User:Tomruen/Freudenthal magic square

In mathematics, the Freudenthal magic square (or Freudenthal–Tits magic square) is a construction relating several Lie algebras (and their associated Lie groups). It is named after Hans Freudenthal and Jacques Tits, who developed the idea independently. It associates a Lie algebra to a pair of division algebras A, B. The resulting Lie algebras have Dynkin diagrams.
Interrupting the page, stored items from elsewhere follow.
Computed values

| Crystal | Space group | System | Theory | Remark | Result |
|---|---|---|---|---|---|
| CaAgSI | R-3m | - | HSE06+D3 | - | volume 27.6 Å³/atom |
| hexagonal W2V3C5 | P-6m2, #187 | - | MACE-MPA-0 (machine-learned potential) | - | volume 9.8 Å³/atom |
| hexagonal La2PtCuGe2 | P-6m2, #187 | - | PET-OMat-S (machine-learned potential) | - | bulk modulus 79 GPa |
| rhombohedral Mg4SSe3 | R3m, #160 | - | LDA | - | volume 24.5 Å³/atom |
| rhombohedral Mg5SSeTe3 | R3m, #160 | +1.6% uniaxial strain along [0001] | HSE06 | - | calculated smallest direct gap 2.423 eV |
| orthorhombic TiVW2 | Cmmm, #65 | - | BEEF-vdW | - | volume 15.5 Å³/atom |
| orthorhombic Sc4Ag4Al3Ga | Imm2, #44 | - | MACE-MPA-0 (machine-learned potential) | - | volume 19.1 Å³/atom |
| rhombohedral RbNaSn2Cl6 | R3, #146 | - | B3PW91 | - | calculated band gap 4.45 eV |
| GaAlB2P4 | Amm2 | - | OFR2 | doubtful | mean electron mass 0.40 m_e |
| rhombohedral CsKLiSb | R3m, #160 | - | PET-OMat-S (machine-learned potential) | - | lowest optical phonon at the zone centre (negative if imaginary) 54.89 cm⁻¹ |
| orthorhombic Cs2HgClBr3 | Immm, #71 | -0.5% biaxial strain in the (100) plane | PBEsol | - | lowest optical phonon at the zone centre (negative if imaginary) 29.11 cm⁻¹; mean electronic relative permittivity 3.815; long-wavelength refractive index (mean over directions) 1.953 |
| monoclinic KNaMg2Ge4O10F2 | C2/m, #12 | on the lattice of KNaMg2Si4O10F2 | r2SCAN | - | lowest optical phonon at the zone centre (negative if imaginary) 72.39 cm⁻¹ |
| orthorhombic CoB | Cmcm, #63 | - | PBEsol | - | density of states within about 0.2 eV of the Fermi level 0.352 states/eV per atom; mean Fermi velocity 3.214 10⁵ m/s; shear modulus (Hill average) 157.7 GPa; Young's modulus (Hill average) 407.0 GPa; Poisson's ratio (Hill average) 0.290; longitudinal speed of sound in a polycrystal 8.359 km/s |
| orthorhombic B5N4As | Imm2, #44 | - | GFN1-xTB (tight binding) | - | volume 7.3 Å³/atom |
| tetragonal CsBe4P3 | P4/mmm, #123 | - | PBEsol | - | calculated band gap 0.69 eV |
| tetragonal MgCdPt2In2 | P-4m2, #115 | +1% biaxial strain in the (001) plane | PET-OMAD-S (machine-learned potential) | - | energy relative to the unstrained cell 1.225 meV/atom; mean in-plane stress, positive in tension 0.928 GPa |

Computed values

compound	space group	system	theory	result
Ru5Ni	P-6m2	-	r2SCAN	density of states N(E) averaged over approximately E<sub>F</sub> ± 0.2 eV 0.921 states/eV per atom
Hf<sub>2</sub>TiCN<sub>2</sub>	I4mm	-	LDA (VWN)	density of states N(E) averaged over approximately E<sub>F</sub> ± 0.2 eV 0.327 states/eV per atom
CoZnTi<sub>4</sub>N<sub>2</sub>	Amm2	ε<sub>biax</sub> = +2.4% in the (010) plane, all other strains zero	r2SCAN	density of states N(E) averaged over approximately E<sub>F</sub> ± 0.2 eV 0.596 states/eV per atom; energy relative to the unstrained structure 19.04 meV atom⁻¹; average in-plane normal stress (+ tensile, − compressive) 9.961 GPa
SnZr<sub>2</sub>N	R3m	constrained to the Ti<sub>2</sub>SnN lattice	HSE06	density of states N(E) averaged over approximately E<sub>F</sub> ± 0.2 eV 0.228 states/eV per atom; mean Fermi velocity ⟨v<sub>F</sub>⟩ 8.503 10⁵ m/s
Ga<sub>2</sub>Sc<sub>2</sub>YN<sub>5</sub>	I4/mmm	constrained to the YSc<sub>2</sub>In<sub>2</sub>N<sub>5</sub> lattice	r2SCAN	density of states N(E) averaged over approximately E<sub>F</sub> ± 0.2 eV 0.028 states/eV per atom
Nb2W5	R-3m	+0.5% biaxial strain in the (0001) plane	r2SCAN	density of states N(E) averaged over approximately E<sub>F</sub> ± 0.2 eV 0.371 states/eV per atom; energy relative to the unstrained structure 0.994 meV atom⁻¹; average in-plane normal stress (+ tensile, − compressive) 2.072 GPa
Ti<sub>3</sub>C<sub>2</sub>N	P-3m1	-	HSEsol+SOC	density of states N(E) averaged over approximately E<sub>F</sub> ± 0.2 eV 0.164 states/eV per atom
CaRh2GaSi	I4mm	-	LDA	density of states N(E) averaged over approximately E<sub>F</sub> ± 0.2 eV 0.407 states/eV per atom
InPd<sub>3</sub>Mg<sub>4</sub>	P4/mmm	-	r2SCAN	density of states N(E) averaged over approximately E<sub>F</sub> ± 0.2 eV 0.338 states/eV per atom
InSr<sub>3</sub>O	Pm-3m	constrained to the Ba<sub>3</sub>InO lattice	r2SCAN	density of states N(E) averaged over approximately E<sub>F</sub> ± 0.2 eV 0.761 states/eV per atom
Cu3Au-type Ir<sub>3</sub>Ti	-	ε<sub>biax</sub> = -2% in the (111) plane	optB88-vdW	density of states N(E) averaged over approximately E<sub>F</sub> ± 0.2 eV 0.654 states/eV per atom; mean Fermi velocity ⟨v<sub>F</sub>⟩ 5.039 10⁵ m/s
TiSTe	P-6m2	-	rVV10	density of states N(E) averaged over approximately E<sub>F</sub> ± 0.2 eV 0.809 states/eV per atom; DOS spin polarization near E<sub>F</sub> 21.57 %; maximum atom-resolved spin moment 0.141 Bohr magnetons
| Compound | Symmetry | System | Method | Remark | Result | experiment |
|---|---|---|---|---|---|---|
| monoclinic NbW2MoSi8 | #10 | +0.5% biaxial strain in the (010) plane | DFT-LDA | - | atomic volume 13.5 A^3/atom | - |
| trigonal CdHgSTe | #156 | +2% biaxial strain in the (0001) plane | GGA-PBEsol | - | atomic volume 30.4 A^3/atom | - |
| 1T-HfSe2 | - | +3% biaxial strain in the (0001) plane, other dimensions held | DFT-LDA | - | strain energy 19.57 meV atom⁻¹; mean in-plane stress (negative in compression) 4.221 GPa | - |
| Pb4FeRuTa2O12 | I4/mmm | -1% uniaxial strain along [100] | GGA-PBEsol | - | magnetization M 0.30 μ_B/atom | - |
| Ca2TiMnO6 | Fm-3m | - | GGA-PBEsol | not the ground state | incompressibility 196 GPa | - |
| orthorhombic CaCO3 | #40 | at 5 GPa | GGA-PBE | - | theoretical band-gap energy 4.41 eV | - |
| Ba3ICl5 | - | two-dimensional (2D) nanosheet, on the lattice of Pb3ICl5 | HSE06@PBE | - | theoretical band-gap energy 5.31 eV | - |
| trigonal Mo2Se3Te | #156 | - | HSE | - | theoretical band-gap energy 1.00 eV | Mo2Se3Te (alloy, P63/mmc): optical gap 1.42 eV (1 layer, photoluminescence peak) |
| HgPNI2 | Amm2 | - | DFT-LDA | - | theoretical Eg^dir 1.111 eV | - |
| Mg3Zn3Ga4N8 | C2 | - | GGA-PBE | - | theoretical Eg^dir 1.124 eV | - |
| hexagonal CaZn5 | #191 | - | PET-OMAD-S (machine-learned potential) | - | formation energy per atom -0.25 eV/atom | formation enthalpy -138.1 kJ/mol (ξ) |
| MgGePb2N4 | Aem2 | - | GGA-PBEsol | - | volumetric mass density 7.725 g/cm3; mean nearest-neighbour distance 2.010 angstrom; cell parameter a 7.080 angstrom; unit-cell edge length b 7.411 angstrom; c-axis lattice parameter 9.297 angstrom | - |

Simulation summary

Within DFT (PBEsol), ZrNb2Mo3C6 in P2/m is found to have a density of 8.148 g/cm³, a mean distance to the nearest neighbour of 2.177 Å, a lattice constant a of 5.418 Å, a lattice constant b of 3.121 Å, a lattice constant c of 7.675 Å and a β of the conventional cell of 90.25 °.
Within DFT (PBE), BiLaO3 in R3c, rhombohedral is found to have a density of 7.468 g/cm³, a mean distance to the nearest neighbour of 2.296 Å, a lattice constant a of 6.301 Å, a lattice constant c of 15.36 Å and a mean distance from La to its 6 nearest neighbours of 2.455 Å.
DFT results

orthorhombic PdCuSn$_8$ [C222] was studied in DFT (PBE), where its volume per atom equals 25 Å³ per atom.

Within r2SCAN+rVV10, AlB3As4 [P-6m2] is found to have a volume per atom of 21 Å³ per atom.

Heusler MnRh2Sn [Fm-3m] was studied in DFT (PBE), where its volume per atom equals 16 Å³ per atom. As measured, it has a volume of 15.27 Å³/atom (diffraction).

MnRh2O4 [Fd-3m] (+2.4% biaxial strain in the (001) plane) was studied in PW91, where its largest atomic spin magnetic moment equals 4.338 Bohr magnetons.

DFT results

1. InLi4SbO6 (#5): r2SCAN meta-GGA average Li Bader charge 0.91 e, average In Bader charge 1.91 e, average Sb Bader charge 2.98 e, average O Bader charge -1.42 e
2. CaTeO3 (#14): r2SCAN shifted to the HSE06 gap E_onset (direct absorption, α = 1/μm) 4.71 eV, theoretical offset of the absorption onset above the band gap 0.28 eV, E_onset (direct absorption, α = 10/μm) 4.93 eV, direct-transition absorption coefficient α(589 nm) 0.00 per μm, ideal solar cell efficiency η (thickness L = 0.5 μm, direct absorption) 0.0 %
3. Cd2Na2O3 (#14): r2SCAN + SOC spin splitting of the valence band 0.00 meV, valence-band spin-splitting strength α_v 0.00 eV Å, CB spin splitting 0.00 meV, conduction band spin splitting parameter α_c 0.00 eV Å
4. C7H3Br2N (C2/m): r2SCAN+rVV10 volume per atom 14 Å^3/atom
5. Cu2Ni5La4 (#10): r2SCAN meta-GGA intensity reflection coefficient at 450 nm 52 %, intensity reflection coefficient at 550 nm 53 %, intensity reflection coefficient at 633 nm 53 %, intensity reflection coefficient at 650 nm 53 %
6. Y13Lu3O24 (#1): r2SCAN meta-GGA shortest Lu–O distance 2.21 Å, shortest Y–O distance 2.23 Å
7. wurtsalt ZnZrN2 (P3m1): GW (G0W0 from r2SCAN) theoretical direct gap E_g^dir 3.84 eV, quasiparticle weight at the valence band maximum 0.77, quasi-particle pole strength at the conduction band bottom 0.79, theoretical E_g^SOC 3.13 eV, theoretical E_g^dir (with SOC) 3.84 eV
8. Pt2Pd4La2Si (#139): r2SCAN meta-GGA real part of the dielectric constant at a wavelength of 633 nm -0.72, imaginary part of the relative permittivity at 633 nm 16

compound & space group & case & functional & remark & result \\
\hline
cubic C3GeSi4 & P-43m & neutral Si_Ge, 32-atom simulation cell & r2SCAN+D3(BJ) & doubtful & density of states within about 0.4 eV of the Fermi level 0.080 states/eV per atom \\
rhombohedral C2Mo3P & R32 & neutral V_C, 24-atom simulation cell & GGA-PBE & - & density of states within about 0.4 eV of the Fermi level 0.465 states/eV per atom \\
NbWTi2O8 & Immm & - & GGA-PBEsol & - & density of states within about 0.4 eV of the Fermi level 0.510 states/eV per atom \\
tetragonal N3Ti2Zr & I4/mmm & neutral V_N (next to 5 Ti and 1 Zr), 30-atom simulation cell & r2SCAN+SOC & - & density of states within about 0.4 eV of the Fermi level 0.426 states/eV per atom \\
monoclinic N4NbTa3 & Pm & Zr_Ta (site 1 of 3), x_Zr = 8.33% & GGA-PBE & - & density of states within about 0.4 eV of the Fermi level 0.316 states/eV per atom \\
Pt4Si3Ge & Pm & - & GGA-PBE & - & density of states within about 0.4 eV of the Fermi level 0.246 states/eV per atom \\
trigonal C2SiV & P3m1 & - & GGA-PBE & - & density of states within about 0.4 eV of the Fermi level 0.518 states/eV per atom; spin polarisation near the Fermi level 13.59 %; largest spin moment on one atom 0.510 μB \\
Co2P & P-62m & - & LDA (VWN) & - & density of states within about 0.4 eV of the Fermi level 1.048 states/eV per atom; spin polarisation near the Fermi level -49.58 %; largest spin moment on one atom 0.725 μB \\
rhombohedral MgNi4S8 & R-3m & - & r²SCAN & doubtful & density of states within about 0.4 eV of the Fermi level 0.484 states/eV per atom \\
monoclinic MoSi8W3 & P2/m & In_Si (site 1 of 4), x_In = 6.25% & GGA-PBEsol & doubtful & density of states within about 0.4 eV of the Fermi level 0.187 states/eV per atom \\
orthorhombic CuSe2 & Pnnm & Ag_Cu, 1-in-8 replacement & GGA-PBEsol & - & density of states within about 0.4 eV of the Fermi level 0.450 states/eV per atom \\
Zr2TiN3 & P-3m1 & Hf substituting for Zr, 1 in 8 & GGA-PBE & - & density of states within about 0.4 eV of the Fermi level 0.341 states/eV per atom \\
AgCuAl & P3m1 & - & PBE+rVV10L & doubtful: the k-mesh, or the interpolation on it, may be too coarse & density of states within about 0.4 eV of the Fermi level 0.297 states/eV per atom \\
ZrWS4 & Pc & Sb substituting for S (next to 5 S, 2 W and 2 Zr), 12.5% Sb & r²SCAN & - & density of states within about 0.4 eV of the Fermi level 0.460 states/eV per atom \\
orthorhombic GeNi2SiSr2 & Pmm2 & Ga_Ge, 1-in-4 replacement & r²SCAN & - & density of states within about 0.4 eV of the Fermi level 0.768 states/eV per atom \\
hexagonal TaTe4W & P-6m2 & neutral V_Te (next to 3 W), 24-atom simulation cell & rev-vdW-DF2 & - & density of states within about 0.4 eV of the Fermi level 0.520 states/eV per atom \\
Compound & Space group & Theory & Shear modulus (Hill average) [GPa] & Young's modulus (Hill average) [GPa] & Elastic constant C11 [GPa] & Elastic constant C12 [GPa] & Elastic constant C13 [GPa] & Elastic constant C33 [GPa] \\
\hline
Al$_3$B$_2$GaSb$_6$ & P3m1 & PET-OMAD-S (machine-learned potential) & 30.76 & 78.78 & 99.28 & 35.59 & 35.89 & 128.5 \\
First-principles data

Within DFT (r2SCAN), LaMn2O5Ra (Pmc21, orthorhombic) is found to have a formation energy from the elements of -2.68 eV per atom.
α-NaFeO2-type HfN2Sr was studied in r2SCAN+rVV10, where its V/N equals 14.2 A^3/atom.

Calculated properties

crystal	symmetry	functional	vibrational free energy at 50 K [meV per atom]	vibrational free energy at 100 K [meV per atom]	vibrational free energy at 200 K [meV per atom]	vibrational free energy at 298 K [meV per atom]	vibrational free energy at 600 K [meV per atom]	vibrational free energy at 1000 K [meV per atom]
monoclinic LiUNbO₆	P2₁/c, monoclinic	DFT (r2SCAN)	66	64	54	37	-53	-227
LDA predicts that a neutral P monovacancy in ordered InP$_{0.5}$As$_{0.5}$ in P$\bar{4}$m2, No. 115 (32-atom cell) has a mean outward shift of the defect site's first shell of neighbours of -0.284 Å and a largest shift of a host atom of 0.305 Å.
RPBE gives hexagonal vanadium disilicide(0001) (4.2 Å film) (remark: doubtful: it includes the strain energy of another functional's geometry) a surface energy of 2.0 J/m2.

Simulation summary

Compound; Symmetry; System; lab value; Method; Result
CrTiF8; #2; -; -; r2SCAN+U+rVV10; "density 2.93 g/cm³; energy above competing phases 11 meV/atom"
potassium aurate (KAuO2); #14; -; KAuO2 (Pmmm): density 7.06 g/cm³ (X-ray powder diffraction); r2SCAN; "density 6.92 g/cm³; energy above competing phases 94 meV/atom; cohesive energy 3.31 eV/atom"
ScGe3As5; #156; -; -; r2SCAN+rVV10; "density 5.05 g/cm³; energy above competing phases 196 meV/atom; cohesive energy 3.73 eV/atom; states at Fermi level 0.23 per eV per atom"
Tl2YTaO7; Cmmm; no spin; -; r2SCAN; "density 8.93 g/cm³; cohesive energy 5.52 eV/atom"
PdHf2O6; #150; -; -; r2SCAN+rVV10; "density 8.80 g/cm³; energy above competing phases 57 meV/atom; cohesive energy 6.57 eV/atom"
PtTiTe2; #156; -; -; r2SCAN+rVV10; "density 7.95 g/cm³; cohesive energy 4.77 eV/atom"
CuGe3; #164; -; -; r2SCAN; "density 5.87 g/cm³; energy above competing phases 72 meV/atom; cohesive energy 3.81 eV/atom; states at Fermi level 0.11 per eV per atom"
Li2BeGeO4; #82; -; -; r2SCAN+rVV10; "density 3.59 g/cm³; energy above competing phases 17 meV/atom; cohesive energy 5.21 eV/atom"
Nb6Mn6Ge4BAs; #189; -; -; r2SCAN; "density 7.89 g/cm³; energy above competing phases 19 meV/atom; cohesive energy 5.05 eV/atom; states at Fermi level 0.54 per eV per atom"
SrLa2MnO6; #14; -; -; r2SCAN+U; "density 6.24 g/cm³; energy above competing phases 43 meV/atom"
Cu2ZrRuO6; #1; -; -; r2SCAN; "density 6.27 g/cm³; energy above competing phases 65 meV/atom; cohesive energy 5.41 eV/atom; states at Fermi level 0.09 per eV per atom"
Fe2O(O2)2; #44; -; -; r2SCAN+U; "density 3.87 g/cm³; energy above competing phases 488 meV/atom"
KMoO2; #166; -; -; r2SCAN+U; "density 5.03 g/cm³; energy above competing phases 5 meV/atom"
Hg3Sb2Se3; #160; -; -; r2SCAN+D4; "density 7.51 g/cm³; energy above competing phases 119 meV/atom; states at Fermi level 0.23 per eV per atom"
VNi3P3; #61; -; -; r2SCAN+rVV10; "density 6.21 g/cm³; energy above competing phases 56 meV/atom; cohesive energy 4.92 eV/atom; states at Fermi level 0.32 per eV per atom"
Ni4Pd11ZnSe2; #123; -; -; r2SCAN; "density 10.13 g/cm³; energy above competing phases 53 meV/atom; cohesive energy 4.04 eV/atom"
Tl2Sn2TaO5; P21/c; -; -; r2SCAN; "density 8.59 g/cm³; energy above competing phases 30 meV/atom; cohesive energy 5.06 eV/atom; states at Fermi level 0.12 per eV per atom"
LaNiMn2N3; I4/mmm; -; -; r2SCAN; "density 6.73 g/cm³; energy above competing phases 93 meV/atom; cohesive energy 4.93 eV/atom; states at Fermi level 0.12 per eV per atom"
yttrium metaborate (YB3O6); #1; -; -; r2SCAN+rVV10; "density 3.28 g/cm³; energy above competing phases 55 meV/atom; cohesive energy 7.00 eV/atom"
CuGaSi2; Imm2; -; -; r2SCAN; "density 4.41 g/cm³; energy above competing phases 195 meV/atom; cohesive energy 3.88 eV/atom; states at Fermi level 0.14 per eV per atom"
VSeF2; #166; -; -; r2SCAN+U+rVV10; "density 4.39 g/cm³; energy above competing phases 172 meV/atom; states at Fermi level 0.07 per eV per atom"
Tl2GeS3; #36; -; Tl2GeS3 (triclinic, P-1): density 5.66 g/cm³ (directly measured density); r2SCAN; "density 5.40 g/cm³; energy above competing phases 67 meV/atom; cohesive energy 3.26 eV/atom"
rhombohedral lithium titanium phosphate; -; -; -; r2SCAN; "density 2.94 g/cm³; energy above competing phases -14 meV/atom; cohesive energy 5.84 eV/atom"
wurtzite silver(I) bromide; -; -; "AgBr (NaCl type, Fm-3m): cohesive energy 118.7 kcal/mol; AgBr (face centered cubic, Fm-3m): density 6.47 g/cm³"; r2SCAN; "density 5.12 g/cm³; energy above competing phases 30 meV/atom; cohesive energy 2.53 eV/atom"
crystal & space group & case & method & result \\
\hline
NbCoSi & Pnma & (001) surface, ending in Co over Si & r2SCAN & shift of the outer Co atoms toward the vacuum, relative to the slab midplane -0.25 Å \\
Ca2Sb2O2Se3 & C2/m & (110) surface, ending in Se over SbO & r2SCAN & shift of the outer Se atoms toward the vacuum, relative to the slab midplane -0.09 Å \\
Pt$_6$Si$_5$ & P2$_1$/m & (001) face, Pt-terminated, with PtSi beneath & r2SCAN & shift of the outer Pt atoms toward the vacuum, relative to the slab midplane -0.22 Å \\
Mg$_4$TiN$_4$ & P$\bar{1}$ & ($\bar{2}$21) face, Mg$_4$TiN$_4$-terminated, with Mg$_4$TiN$_4$ beneath & r2SCAN & shift of the outer Ti atoms toward the vacuum, relative to the slab midplane -0.04 Å \\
Computed values

Crystal, Space group, Functional, Density of states within about 0.2 eV of the Fermi level [states/eV per atom]
PdAuZn2Ge2 (palladium gold zinc germanide), R3m, GGA-PBE, 0.330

Computed values

With r2SCAN meta-GGA, we obtain for interstitial N at the Si-terminated CoSi2(111)/Ta-terminated WC-type TaN(0001) coincidence interface (1 solute per 0.86 nm², 7:12 surface unit cell match, twist angle 10.9°, TaN strain -2.2% and -2.2%) (remark: not checked against measurements; an idealized interface, with no sites tried inside the TaN) a segregation energy of the most favorable segregation site, with respect to an interstitial site in bulk CoSi2 (negative for binding) of -2.54 eV.

Calculations on polar o-phase ZrO2 with Ge replacing 6.25% of the cations plane by plane, in adjacent cation planes normal to its b axis (zero stress, Zr30Ge2O64 supercell, homogeneous switching with the polar and spacer layers exchanging roles) with HSE06 on r2SCAN+rVV10 geometries yield a calculated band-gap energy (at the transition state) of 5.7 eV.

With CCSD(T)//ωB97X-D3(BJ), we obtain for the electron-induced dipolar dissociation of gaseous MoHCl2 into Cl⁻ and rearranged MoHCl⁺ (remark: not checked against measurements) a thermodynamic threshold (T = 0 K) of 8.49 eV.

With r2SCAN+rVV10, we obtain for a full inhibitor layer of 2,2,6,6-tetramethyl-3,5-heptanedione (enol) (bound by Hthd → C11H19O2* + ½ H2) on bare W(110) (1.48 nm² cell, 1.3 molecules per nm²) (remark: this form may be reached only by further steps) a mean C-W bond length to the surface of 2.31 Å, a mean O-W bond length to the surface of 2.14 Å, a mean qB of the largest adsorbed fragment of each molecule of -2.05 e and a μ_cell(inhibited) − μ_cell(uninhibited), positive for the positive end outward of 1.28 e Å.

Calculations on an O atom (of a hydroxyl; neighbours Ga at 1.92 Å (which has 5 O), Zn at 2.03 Å (5 O), In at 2.35 Å (4 O); H at 0.975 Å; 0.98 Å from the defect) at interstitial H (charge -1; as a hydroxyl; nearest metals Ga at 2.4 Å, Zn at 2.6 Å, Ga at 2.6 Å, Ga at 2.6 Å and In at 2.9 Å) in non-crystalline In–Ga–Zn oxide with [In]:[Ga]:[Zn] = 2:1:1 with r2SCAN meta-GGA (remark: such values missed their lab check; a learned potential made the glass; the structure isn't a minimum in HSE06; metals trap two of the electrons, and in HSE06 such forms are almost never as stable as charge +1; includes a lasting rearrangement of the glass) yield a ¹⁷O NMR quadrupolar coupling parameter C_Q of -5.98 MHz and an asymmetry parameter η of the electric field gradient tensor of 0.43.

With rev-vdW-DF2 with HSE06 band edges, we obtain for Rh replacing Si in beta-silicon carbide (Δμi = 0 for all elements, relative to the elemental phases) (remark: not checked against measurements) a defect formation energy with EF halfway between the VBM and CBM of 3.73 eV and a preferred defect charge q with the electron chemical potential at mid-gap of 1 e.

Calculations on vacancy-compensated antipolar Pbca-ZrO2 (6.25 cation% Al, 6.25 cation% Ga, 3.12% of O sites vacant) (no applied stress, one SQS realization with cell contents Zr28Al2Ga2O62) with r2SCAN+rVV10 yield an average volume per cation of 33.03 Å3.

Calculations on In replacing Al in wurtzite aluminum nitride with HSE06 hybrid DFT yield a dNN(In–N) at q = 0 of 2.09 Å and an In dopant offset from the lattice site at q = 0 of 0.00 Å.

Simulation summary

Calculations on NbTaHfC3 (space group P3m1, #156) with TPSS (remark: doubtful: it includes the strain energy of another functional's geometry) yield a formation energy from the elements of -0.84 eV per atom.
With vdW-DF3-opt2, we obtain for Ga2Pd2Ge (space group P-3m1, #164) a formation energy from the elements of -0.37 eV per atom.
With r2SCAN meta-GGA, we obtain for Y4GaInN6 (space group Cm, #8) (remark: without LO-TO splitting) a top zone-centre optical mode of 650 1/cm.
Calculations on AgEuSF (space group P4/nmm, #129) with r2SCAN meta-GGA yield a minimum optical phonon frequency ω_min at the Γ point (imaginary modes negative) of 36.38 1/cm.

Calculated properties

TiV₂S₄Se₂ (P3̄m1) by DFT (LDA) => net moment 0.1 μB/atom
Ba2ScRuO6 (Fm-3m) by HSEsol (remark: not the ground state) => net moment 0.3 μB/atom
Fe₂As₂O₇ (C2/m) by WC => net moment 0.7 μB/atom
Nd₂BiO₂ (I4/mmm) by hybrid DFT (HSE06) => net moment 1.3 μB/atom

Cr2VMoO6 (space group R3, rhombohedral) was studied in r2SCAN+U, where its electron DOS mass m_de equals 14 m₀, its N_C (300 K) equals 1.3e+21 per cm³, its energy separation to the next conduction band of the same spin equals 1.25 eV, its opposite-spin CB edge relative to the overall CB minimum equals 0.42 eV, its hole effective mass m_p* equals 6.3 m₀ and its m_dh* equals 12 m₀. NaLiYb2F8 (space group Cmcm, orthorhombic) was studied in r²SCAN, where its electron DOS mass m_de equals 22 m₀, its N_C (300 K) equals 2.5e+21 per cm³, its energy separation to the next conduction band of the same spin equals 0.00 eV, its m_dh* equals 41 m₀, its valence-band effective DOS at room temperature equals 6.5e+21 per cm³ and its E(VB) − E(VB−1) in the spin channel of the valence-band maximum equals 0.00 eV.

DFT results

With HISS+SOC, we obtain for chalcopyrite CuGaS₂ (-3% uniaxial strain along [110]) a calculated smallest valence-to-conduction band gap at the same k-point of 2.928 eV, a total energy per atom referenced to zero strain of 5.805 meV per atom and a σ (uniaxial, tension positive) of -3.329 GPa. Experimentally, unstrained CuGaS2 (I-42d) has a band gap of 2.4 eV.

With GW (G0W0@PBE), we obtain for SrZn2P2 (P-3m1) a calculated smallest valence-to-conduction band gap at the same k-point of 1.626 eV. In the lab, it shows a smallest direct gap of 1.89 eV (powder, diffuse reflectance).

With HSE12s, we obtain for ScMgAlO4 (R3m) a calculated smallest valence-to-conduction band gap at the same k-point of 6.476 eV.

With GW (G0W0@PBEsol), we obtain for MgCN₂ (R-3m) (+2% biaxial strain in the (0001) plane, other dimensions held) a calculated smallest valence-to-conduction band gap at the same k-point of 6.405 eV.

With PBEsol0, we obtain for MgCdZnO3 (P3m1) (at 15 GPa) a calculated smallest valence-to-conduction band gap at the same k-point of 2.709 eV.

With CAM-B3LYP, we obtain for Rb₂K₂SeS (Pmn2₁) (+1% biaxial strain in the (010) plane) a calculated smallest valence-to-conduction band gap at the same k-point of 5.679 eV.

With SCAN, we obtain for ordered Ga₀.₅Al₀.₅N (P4/nmm) (at 5 GPa) a calculated smallest valence-to-conduction band gap at the same k-point of 2.995 eV.

With HISS+SOC, we obtain for Pb3MgS2Se2 (R-3m) (on the lattice of Pb3CdS2Se2) a calculated smallest valence-to-conduction band gap at the same k-point of 0.756 eV.

Calculations on Zn2ScGa3O8 (R-3m) (on the lattice of Zn2AlGa3O8) with HSE yield a calculated smallest valence-to-conduction band gap at the same k-point of 4.890 eV.

With DD-r2SCANH, we obtain for SrMg₃SnN₄ (Cm) a calculated smallest valence-to-conduction band gap at the same k-point of 2.627 eV.

With HSE, we obtain for SrLaPSe (R3m) (+1.6% biaxial strain in the (0001) plane) a calculated smallest valence-to-conduction band gap at the same k-point of 1.989 eV.

Calculations on rutile SnO₂ (P4₂/mnm) (-1.5% uniaxial strain along [110]) with r²SCAN yield a calculated smallest valence-to-conduction band gap at the same k-point of 1.820 eV. Measurements on unstrained SnO2 (P42/mnm) find a band gap of 3.47 eV (298 K).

The "magic" of the Freudenthal magic square is that the constructed Lie algebra is symmetric in A and B, despite the original construction not being symmetric, though Vinberg's symmetric method gives a symmetric construction.

The Freudenthal magic square includes all of the exceptional Lie groups apart from G₂, and it provides one possible approach to justify the assertion that "the exceptional Lie groups all exist because of the octonions": G₂ itself is the automorphism group of the octonions (also, it is in many ways like a classical Lie group because it is the stabilizer of a generic 3-form on a 7-dimensional vector space – see prehomogeneous vector space).

A \ B	$\mathbb {R}$	$\mathbb {C}$	$\mathbb {H}$	$\mathbb {O}$
$\mathbb {R}$	A₁	A₂	C₃	F₄
$\mathbb {C}$	A₂	A₂ × A₂	A₅	E₆
$\mathbb {H}$	C₃	A₅	D₆	E₇
$\mathbb {O}$	F₄	E₆	E₇	E₈